In recent decades, changes in climate
have caused impacts on natural and human systems on all continents and across
the oceans. Differences in vulnerability and exposure arise from non-climatic
factors and from multidimensional inequalities often produce by uneven
development processes. These differences shape differential risks from climate
change. Impacts from recent climate-related extremes, such as heat waves,
droughts, floods, cyclones, and wildfires, reveal significant vulnerability and
exposure of some ecosystems and many human systems to current climate
variability.
The report provides sufficient and
detailed evidence, allowing us to draw conclusions to the question, “To what
extent does climate change affect the world"? Prior to reading the report,
I have always considered climate change as a minor problem, affecting only the
microcosm. Of course, summertime might get a little bit hotter, the wind
might be slightly stronger during winter, and a few more storms might
fly by during the Monsoon season, but those are only minor impacts, compared to
what is actually changing in the world. The main reason might be because I live
in a more fortunate part of the world, in a middle-class family, where the
extent of the problems do not reach. The adaptation proposals in the report
tends to address the lower-working class and people living in poverty, more
than those with higher social status.
Due to these changes, adaptation is
becoming embedded in some planning processes, with
more limited implementation of responses. Most assessments of adaptation have
been restricted to impacts, vulnerability,
and adaptation planning, with very few assessing the processes of implementation or the
effects of adaptation actions.
Adaptation experience is accumulating
across regions in the public and
private sector and within communities. Governments at various levels are
starting to develop adaptation plans
and policies and to integrate climate-change considerations into broader development plans.
Responding to climate-related risks involves decision making in a changing
world, with continuing uncertainty about the severity and timing of
climate-change impacts and with limits to the effectiveness of adaptation.

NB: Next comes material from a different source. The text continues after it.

{"compound": "monoclinic ZrO2", "space_group": "P21/c", "system": "Si on Zr's site next to interstitial O, charge 0", "method": "r2SCAN", "avg. Bader charge (2 Zr sites, 3.8 Å from defect center) [e]": 2.67}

This
motivates exploration of a wide range of socioeconomic futures in assessments
of risks.
Increasing magnitudes of warming
increase the likelihood of severe, pervasive, and irreversible impacts. The
overall risks of climate change impacts can be reduced by limiting the rate and
magnitude of climate change. There are many principles that can influence
effective adaptation. It is important to note that significant co-benefits, synergies,
and trade-offs exist between mitigation and adaptation and among different
adaptation responses; interactions occur both within and across regions.